### [What you should do]
Nothing but the lines from the one containing "Sc3AlO in Pmmm;" through the one containing "Rb2NaLiSe2 in P-4m2;", both included, should be given again, each exactly as written below.

### [Stored data]

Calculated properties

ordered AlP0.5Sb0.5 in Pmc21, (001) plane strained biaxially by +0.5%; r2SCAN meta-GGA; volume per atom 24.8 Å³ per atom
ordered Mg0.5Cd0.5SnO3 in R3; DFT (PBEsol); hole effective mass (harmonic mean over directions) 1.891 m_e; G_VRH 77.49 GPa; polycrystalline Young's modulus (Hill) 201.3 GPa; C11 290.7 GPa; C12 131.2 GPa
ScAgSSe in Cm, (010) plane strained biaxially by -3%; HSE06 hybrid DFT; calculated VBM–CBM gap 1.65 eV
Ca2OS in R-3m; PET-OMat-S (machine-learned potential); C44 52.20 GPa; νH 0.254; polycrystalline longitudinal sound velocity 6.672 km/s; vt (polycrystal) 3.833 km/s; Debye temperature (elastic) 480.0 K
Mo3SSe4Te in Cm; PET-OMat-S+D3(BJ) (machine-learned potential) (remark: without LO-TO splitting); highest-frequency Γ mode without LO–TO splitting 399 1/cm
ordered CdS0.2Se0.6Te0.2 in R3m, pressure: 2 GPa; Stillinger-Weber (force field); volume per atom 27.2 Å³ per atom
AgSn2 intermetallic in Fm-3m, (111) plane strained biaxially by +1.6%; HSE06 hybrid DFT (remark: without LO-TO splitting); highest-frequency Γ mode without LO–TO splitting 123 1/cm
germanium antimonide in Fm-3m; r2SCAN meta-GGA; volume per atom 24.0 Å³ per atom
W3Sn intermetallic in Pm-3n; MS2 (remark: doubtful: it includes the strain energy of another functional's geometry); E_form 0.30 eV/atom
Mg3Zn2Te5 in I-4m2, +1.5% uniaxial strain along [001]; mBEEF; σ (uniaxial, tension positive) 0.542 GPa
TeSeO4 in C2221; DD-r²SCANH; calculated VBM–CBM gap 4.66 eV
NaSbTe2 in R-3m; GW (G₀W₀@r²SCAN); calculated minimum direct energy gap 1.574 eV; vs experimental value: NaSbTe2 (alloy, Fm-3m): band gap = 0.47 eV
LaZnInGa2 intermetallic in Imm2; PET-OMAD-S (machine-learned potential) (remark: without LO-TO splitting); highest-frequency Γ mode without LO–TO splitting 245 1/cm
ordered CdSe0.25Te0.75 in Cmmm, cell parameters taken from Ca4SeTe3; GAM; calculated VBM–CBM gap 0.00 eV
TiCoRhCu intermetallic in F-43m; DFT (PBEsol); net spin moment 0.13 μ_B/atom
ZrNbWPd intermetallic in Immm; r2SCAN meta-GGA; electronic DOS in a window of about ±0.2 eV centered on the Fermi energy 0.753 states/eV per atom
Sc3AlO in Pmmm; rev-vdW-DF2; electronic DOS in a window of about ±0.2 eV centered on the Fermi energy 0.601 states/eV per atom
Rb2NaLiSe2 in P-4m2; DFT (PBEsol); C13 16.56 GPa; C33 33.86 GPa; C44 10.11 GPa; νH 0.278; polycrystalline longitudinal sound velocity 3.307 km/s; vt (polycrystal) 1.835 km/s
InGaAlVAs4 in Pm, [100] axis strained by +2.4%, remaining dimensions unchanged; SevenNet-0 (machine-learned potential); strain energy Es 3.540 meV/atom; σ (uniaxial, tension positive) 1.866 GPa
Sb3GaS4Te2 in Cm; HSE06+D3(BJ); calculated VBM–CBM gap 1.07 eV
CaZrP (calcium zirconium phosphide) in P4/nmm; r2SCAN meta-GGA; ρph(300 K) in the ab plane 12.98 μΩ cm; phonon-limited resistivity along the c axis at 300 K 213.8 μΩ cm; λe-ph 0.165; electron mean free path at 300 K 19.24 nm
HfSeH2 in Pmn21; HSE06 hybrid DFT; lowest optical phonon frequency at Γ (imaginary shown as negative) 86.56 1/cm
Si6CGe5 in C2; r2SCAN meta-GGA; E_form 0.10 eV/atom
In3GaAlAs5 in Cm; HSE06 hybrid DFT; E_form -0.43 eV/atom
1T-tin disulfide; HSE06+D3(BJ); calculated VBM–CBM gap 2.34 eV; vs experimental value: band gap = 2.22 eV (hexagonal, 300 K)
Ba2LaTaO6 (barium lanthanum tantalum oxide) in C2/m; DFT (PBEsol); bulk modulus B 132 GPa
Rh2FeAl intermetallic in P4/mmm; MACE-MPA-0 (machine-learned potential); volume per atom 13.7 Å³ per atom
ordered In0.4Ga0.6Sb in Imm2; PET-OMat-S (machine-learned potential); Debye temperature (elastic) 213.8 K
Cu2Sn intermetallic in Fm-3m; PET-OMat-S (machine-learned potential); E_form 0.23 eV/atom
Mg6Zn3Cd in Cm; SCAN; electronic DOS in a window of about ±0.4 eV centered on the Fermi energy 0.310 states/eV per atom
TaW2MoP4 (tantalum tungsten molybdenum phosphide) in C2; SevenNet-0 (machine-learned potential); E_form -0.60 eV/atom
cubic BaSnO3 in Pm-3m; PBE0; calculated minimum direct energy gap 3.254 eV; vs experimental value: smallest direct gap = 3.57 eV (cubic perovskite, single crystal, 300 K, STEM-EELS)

---

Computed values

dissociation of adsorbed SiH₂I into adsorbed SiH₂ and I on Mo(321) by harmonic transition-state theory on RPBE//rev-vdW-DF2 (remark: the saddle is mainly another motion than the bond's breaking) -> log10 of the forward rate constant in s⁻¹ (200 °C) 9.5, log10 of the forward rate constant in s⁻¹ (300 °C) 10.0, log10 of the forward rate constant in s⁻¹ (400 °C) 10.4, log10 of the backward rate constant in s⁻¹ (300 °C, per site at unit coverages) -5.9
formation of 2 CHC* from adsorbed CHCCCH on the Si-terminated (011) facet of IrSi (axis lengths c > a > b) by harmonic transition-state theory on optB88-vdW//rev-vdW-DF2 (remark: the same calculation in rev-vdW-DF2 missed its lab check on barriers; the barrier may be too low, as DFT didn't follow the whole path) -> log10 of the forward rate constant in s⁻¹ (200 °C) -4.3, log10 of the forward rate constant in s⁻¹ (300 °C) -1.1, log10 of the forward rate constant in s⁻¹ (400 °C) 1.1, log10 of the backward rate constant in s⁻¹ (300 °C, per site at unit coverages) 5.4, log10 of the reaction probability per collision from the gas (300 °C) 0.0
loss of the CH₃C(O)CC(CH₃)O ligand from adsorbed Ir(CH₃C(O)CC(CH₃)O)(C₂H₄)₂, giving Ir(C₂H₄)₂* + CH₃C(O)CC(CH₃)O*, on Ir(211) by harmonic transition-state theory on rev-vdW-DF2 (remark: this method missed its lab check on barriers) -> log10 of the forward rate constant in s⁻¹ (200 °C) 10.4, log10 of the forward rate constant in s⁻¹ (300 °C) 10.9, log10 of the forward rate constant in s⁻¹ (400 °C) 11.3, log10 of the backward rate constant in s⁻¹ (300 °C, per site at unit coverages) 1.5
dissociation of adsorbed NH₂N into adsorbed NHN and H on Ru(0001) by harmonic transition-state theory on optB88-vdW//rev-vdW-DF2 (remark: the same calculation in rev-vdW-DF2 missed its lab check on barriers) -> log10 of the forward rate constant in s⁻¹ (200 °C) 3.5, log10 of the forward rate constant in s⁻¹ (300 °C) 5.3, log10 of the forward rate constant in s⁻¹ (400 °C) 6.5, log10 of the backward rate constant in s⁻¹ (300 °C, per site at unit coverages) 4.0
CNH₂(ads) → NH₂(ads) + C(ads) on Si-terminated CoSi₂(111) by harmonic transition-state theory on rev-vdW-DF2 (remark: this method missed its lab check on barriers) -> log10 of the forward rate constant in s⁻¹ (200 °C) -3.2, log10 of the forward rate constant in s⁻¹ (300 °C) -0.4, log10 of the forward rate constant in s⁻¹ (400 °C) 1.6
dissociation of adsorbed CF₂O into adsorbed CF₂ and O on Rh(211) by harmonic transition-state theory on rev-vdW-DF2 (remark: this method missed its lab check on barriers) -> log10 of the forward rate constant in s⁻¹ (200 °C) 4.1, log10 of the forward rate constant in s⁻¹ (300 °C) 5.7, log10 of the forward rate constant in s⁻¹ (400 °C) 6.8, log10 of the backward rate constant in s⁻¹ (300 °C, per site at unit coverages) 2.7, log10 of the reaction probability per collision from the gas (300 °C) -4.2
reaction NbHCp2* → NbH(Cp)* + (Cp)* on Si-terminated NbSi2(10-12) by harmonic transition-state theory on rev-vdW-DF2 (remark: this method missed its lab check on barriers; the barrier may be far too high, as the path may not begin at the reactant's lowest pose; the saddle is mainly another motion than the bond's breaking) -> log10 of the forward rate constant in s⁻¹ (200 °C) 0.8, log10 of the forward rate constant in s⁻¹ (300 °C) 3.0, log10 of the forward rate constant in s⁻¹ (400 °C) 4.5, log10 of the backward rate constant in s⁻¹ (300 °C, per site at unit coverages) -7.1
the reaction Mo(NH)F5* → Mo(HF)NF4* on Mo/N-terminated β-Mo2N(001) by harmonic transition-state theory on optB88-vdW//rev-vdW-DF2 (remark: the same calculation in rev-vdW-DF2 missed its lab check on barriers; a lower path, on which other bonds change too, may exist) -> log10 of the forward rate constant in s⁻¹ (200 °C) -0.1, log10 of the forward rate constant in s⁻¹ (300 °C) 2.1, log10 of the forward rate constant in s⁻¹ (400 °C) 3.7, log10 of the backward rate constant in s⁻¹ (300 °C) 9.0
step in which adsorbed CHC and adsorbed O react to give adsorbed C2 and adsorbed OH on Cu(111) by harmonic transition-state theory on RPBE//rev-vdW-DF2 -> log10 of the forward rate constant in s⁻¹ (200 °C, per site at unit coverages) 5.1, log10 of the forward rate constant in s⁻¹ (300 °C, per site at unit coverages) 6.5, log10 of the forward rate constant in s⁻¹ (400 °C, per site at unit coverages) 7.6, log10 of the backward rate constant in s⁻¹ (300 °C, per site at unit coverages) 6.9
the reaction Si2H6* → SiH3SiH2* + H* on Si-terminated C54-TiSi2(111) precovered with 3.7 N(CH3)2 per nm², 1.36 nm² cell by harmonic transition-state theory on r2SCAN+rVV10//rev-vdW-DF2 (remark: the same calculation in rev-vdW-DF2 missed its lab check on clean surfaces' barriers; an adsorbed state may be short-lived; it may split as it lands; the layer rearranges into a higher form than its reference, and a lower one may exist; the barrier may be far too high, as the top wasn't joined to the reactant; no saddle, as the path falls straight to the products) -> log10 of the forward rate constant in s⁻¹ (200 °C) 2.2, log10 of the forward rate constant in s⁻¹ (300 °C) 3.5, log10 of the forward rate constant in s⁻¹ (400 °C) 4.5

...

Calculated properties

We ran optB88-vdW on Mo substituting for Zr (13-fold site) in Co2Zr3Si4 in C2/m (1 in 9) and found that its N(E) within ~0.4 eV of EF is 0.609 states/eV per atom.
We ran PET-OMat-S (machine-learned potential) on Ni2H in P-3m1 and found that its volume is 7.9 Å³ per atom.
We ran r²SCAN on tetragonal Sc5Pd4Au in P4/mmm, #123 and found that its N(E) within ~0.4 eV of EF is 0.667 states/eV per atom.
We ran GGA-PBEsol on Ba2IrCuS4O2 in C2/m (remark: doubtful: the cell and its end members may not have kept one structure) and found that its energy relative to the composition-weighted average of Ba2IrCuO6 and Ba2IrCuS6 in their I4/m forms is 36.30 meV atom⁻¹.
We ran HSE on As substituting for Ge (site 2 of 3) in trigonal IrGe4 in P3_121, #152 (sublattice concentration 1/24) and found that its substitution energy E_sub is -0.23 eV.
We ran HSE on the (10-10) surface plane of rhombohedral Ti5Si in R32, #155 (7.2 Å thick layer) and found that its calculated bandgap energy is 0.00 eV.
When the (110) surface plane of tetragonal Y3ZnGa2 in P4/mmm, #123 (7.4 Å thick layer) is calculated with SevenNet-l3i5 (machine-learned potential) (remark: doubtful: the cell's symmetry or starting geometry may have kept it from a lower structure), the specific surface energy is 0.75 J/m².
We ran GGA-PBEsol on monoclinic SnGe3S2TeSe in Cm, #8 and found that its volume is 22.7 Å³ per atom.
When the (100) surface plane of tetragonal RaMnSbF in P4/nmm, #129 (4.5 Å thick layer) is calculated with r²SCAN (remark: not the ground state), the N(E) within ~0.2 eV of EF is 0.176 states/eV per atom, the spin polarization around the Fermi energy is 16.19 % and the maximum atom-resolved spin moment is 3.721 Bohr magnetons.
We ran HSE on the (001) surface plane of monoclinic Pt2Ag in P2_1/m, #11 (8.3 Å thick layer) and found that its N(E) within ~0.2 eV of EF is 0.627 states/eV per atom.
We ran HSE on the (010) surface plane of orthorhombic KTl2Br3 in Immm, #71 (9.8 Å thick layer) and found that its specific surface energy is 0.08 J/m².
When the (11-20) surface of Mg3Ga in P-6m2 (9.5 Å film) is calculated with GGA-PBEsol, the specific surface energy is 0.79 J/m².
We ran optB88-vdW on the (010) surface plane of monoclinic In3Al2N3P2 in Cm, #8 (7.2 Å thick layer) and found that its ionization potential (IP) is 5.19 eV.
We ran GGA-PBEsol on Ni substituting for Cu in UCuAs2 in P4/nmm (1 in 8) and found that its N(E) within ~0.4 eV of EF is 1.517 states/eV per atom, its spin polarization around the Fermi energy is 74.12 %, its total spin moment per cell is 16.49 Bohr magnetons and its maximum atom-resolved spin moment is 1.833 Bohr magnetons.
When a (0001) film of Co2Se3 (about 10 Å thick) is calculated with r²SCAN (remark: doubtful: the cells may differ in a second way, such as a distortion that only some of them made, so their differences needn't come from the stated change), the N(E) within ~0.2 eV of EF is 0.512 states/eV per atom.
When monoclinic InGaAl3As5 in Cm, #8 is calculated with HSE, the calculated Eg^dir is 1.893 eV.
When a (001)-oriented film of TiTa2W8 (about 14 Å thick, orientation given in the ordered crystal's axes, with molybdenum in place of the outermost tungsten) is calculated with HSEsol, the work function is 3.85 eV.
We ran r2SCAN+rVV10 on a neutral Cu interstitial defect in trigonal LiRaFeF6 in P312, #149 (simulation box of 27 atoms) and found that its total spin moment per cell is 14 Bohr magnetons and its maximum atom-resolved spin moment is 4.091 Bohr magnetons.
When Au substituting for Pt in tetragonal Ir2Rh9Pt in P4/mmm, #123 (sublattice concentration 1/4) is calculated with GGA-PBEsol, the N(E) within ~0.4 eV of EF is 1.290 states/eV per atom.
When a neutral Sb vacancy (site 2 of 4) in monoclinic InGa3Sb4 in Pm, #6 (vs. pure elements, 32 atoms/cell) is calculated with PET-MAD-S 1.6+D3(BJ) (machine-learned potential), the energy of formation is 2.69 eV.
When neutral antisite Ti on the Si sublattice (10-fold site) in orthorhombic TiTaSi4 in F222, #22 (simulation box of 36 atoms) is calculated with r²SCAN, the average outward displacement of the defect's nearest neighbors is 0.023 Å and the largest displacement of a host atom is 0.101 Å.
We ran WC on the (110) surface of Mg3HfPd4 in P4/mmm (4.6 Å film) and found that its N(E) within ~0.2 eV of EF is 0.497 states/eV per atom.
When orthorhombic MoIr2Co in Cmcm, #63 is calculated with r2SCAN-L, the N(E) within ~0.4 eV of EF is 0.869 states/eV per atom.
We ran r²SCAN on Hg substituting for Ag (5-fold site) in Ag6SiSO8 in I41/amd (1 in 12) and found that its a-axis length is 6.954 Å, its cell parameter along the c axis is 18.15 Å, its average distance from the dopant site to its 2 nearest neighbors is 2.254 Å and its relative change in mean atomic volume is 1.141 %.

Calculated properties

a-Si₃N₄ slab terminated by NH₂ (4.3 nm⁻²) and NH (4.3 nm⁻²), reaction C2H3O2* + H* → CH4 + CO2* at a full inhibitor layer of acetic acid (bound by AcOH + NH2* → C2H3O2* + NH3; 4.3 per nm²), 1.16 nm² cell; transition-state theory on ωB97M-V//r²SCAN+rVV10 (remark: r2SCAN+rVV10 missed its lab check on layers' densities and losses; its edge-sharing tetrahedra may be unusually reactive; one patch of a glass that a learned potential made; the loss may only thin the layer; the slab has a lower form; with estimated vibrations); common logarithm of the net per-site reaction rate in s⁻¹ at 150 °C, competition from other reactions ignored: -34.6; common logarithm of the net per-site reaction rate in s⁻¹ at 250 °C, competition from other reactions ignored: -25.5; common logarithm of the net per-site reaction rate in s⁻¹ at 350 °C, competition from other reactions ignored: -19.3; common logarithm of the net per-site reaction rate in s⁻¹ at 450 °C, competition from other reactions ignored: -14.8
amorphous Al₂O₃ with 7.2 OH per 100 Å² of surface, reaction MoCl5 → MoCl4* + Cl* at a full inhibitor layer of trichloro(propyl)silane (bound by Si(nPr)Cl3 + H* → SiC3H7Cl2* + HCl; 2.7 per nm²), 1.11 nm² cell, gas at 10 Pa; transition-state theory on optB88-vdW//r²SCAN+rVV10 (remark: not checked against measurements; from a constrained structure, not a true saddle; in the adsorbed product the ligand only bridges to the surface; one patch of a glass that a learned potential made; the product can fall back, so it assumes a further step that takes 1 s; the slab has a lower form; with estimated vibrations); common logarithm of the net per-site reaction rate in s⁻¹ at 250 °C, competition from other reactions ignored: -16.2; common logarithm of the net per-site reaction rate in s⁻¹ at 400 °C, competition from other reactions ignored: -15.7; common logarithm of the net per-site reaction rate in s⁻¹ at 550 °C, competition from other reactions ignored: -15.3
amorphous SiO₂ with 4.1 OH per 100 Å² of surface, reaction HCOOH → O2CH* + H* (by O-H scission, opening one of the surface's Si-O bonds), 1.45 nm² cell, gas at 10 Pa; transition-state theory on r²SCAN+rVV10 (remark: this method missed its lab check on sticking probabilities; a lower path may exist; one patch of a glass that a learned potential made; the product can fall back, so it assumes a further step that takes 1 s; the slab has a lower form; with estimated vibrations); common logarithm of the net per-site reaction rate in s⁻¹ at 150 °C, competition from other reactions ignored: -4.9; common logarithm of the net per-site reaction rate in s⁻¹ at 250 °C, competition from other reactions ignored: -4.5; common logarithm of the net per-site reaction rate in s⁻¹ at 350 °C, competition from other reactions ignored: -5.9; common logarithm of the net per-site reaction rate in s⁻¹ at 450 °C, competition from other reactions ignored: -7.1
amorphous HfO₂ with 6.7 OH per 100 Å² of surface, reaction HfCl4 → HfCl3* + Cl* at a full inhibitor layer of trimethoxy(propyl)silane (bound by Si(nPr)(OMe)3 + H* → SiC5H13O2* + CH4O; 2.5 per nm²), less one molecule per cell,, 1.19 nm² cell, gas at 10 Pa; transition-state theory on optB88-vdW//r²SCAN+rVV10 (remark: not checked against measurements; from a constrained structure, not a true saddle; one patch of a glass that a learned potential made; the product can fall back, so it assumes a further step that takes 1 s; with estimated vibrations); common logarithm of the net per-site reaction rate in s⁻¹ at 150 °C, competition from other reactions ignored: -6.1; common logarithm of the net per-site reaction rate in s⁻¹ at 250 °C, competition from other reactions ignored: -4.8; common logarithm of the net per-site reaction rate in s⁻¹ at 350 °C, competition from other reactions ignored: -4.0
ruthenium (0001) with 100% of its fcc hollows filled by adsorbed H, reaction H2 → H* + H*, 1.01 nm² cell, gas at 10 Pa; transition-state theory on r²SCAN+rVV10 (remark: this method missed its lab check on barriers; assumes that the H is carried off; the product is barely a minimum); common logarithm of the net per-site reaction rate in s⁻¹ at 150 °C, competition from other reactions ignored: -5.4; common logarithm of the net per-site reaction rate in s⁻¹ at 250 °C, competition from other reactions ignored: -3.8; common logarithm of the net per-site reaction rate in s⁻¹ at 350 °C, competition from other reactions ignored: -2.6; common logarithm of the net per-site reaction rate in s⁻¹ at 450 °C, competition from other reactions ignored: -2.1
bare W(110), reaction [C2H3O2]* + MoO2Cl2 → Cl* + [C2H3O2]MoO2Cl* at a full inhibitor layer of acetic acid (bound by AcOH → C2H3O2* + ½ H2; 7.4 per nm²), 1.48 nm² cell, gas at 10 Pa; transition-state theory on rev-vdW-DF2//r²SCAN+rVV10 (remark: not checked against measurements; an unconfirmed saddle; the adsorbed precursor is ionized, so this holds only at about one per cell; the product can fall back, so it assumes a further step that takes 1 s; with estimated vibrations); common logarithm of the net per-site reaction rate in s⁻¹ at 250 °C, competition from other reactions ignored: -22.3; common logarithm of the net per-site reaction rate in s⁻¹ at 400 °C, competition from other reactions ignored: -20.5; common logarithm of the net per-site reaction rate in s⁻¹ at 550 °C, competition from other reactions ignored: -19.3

### [Exercise output]
Sc3AlO in Pmmm; rev-vdW-DF2; electronic DOS in a window of about ±0.2 eV centered on the Fermi energy 0.601 states/eV per atom
Rb2NaLiSe2 in P-4m2; DFT (PBEsol); C13 16.56 GPa; C33 33.86 GPa; C44 10.11 GPa; νH 0.278; polycrystalline longitudinal sound velocity 3.307 km/s; vt (polycrystal) 1.835 km/s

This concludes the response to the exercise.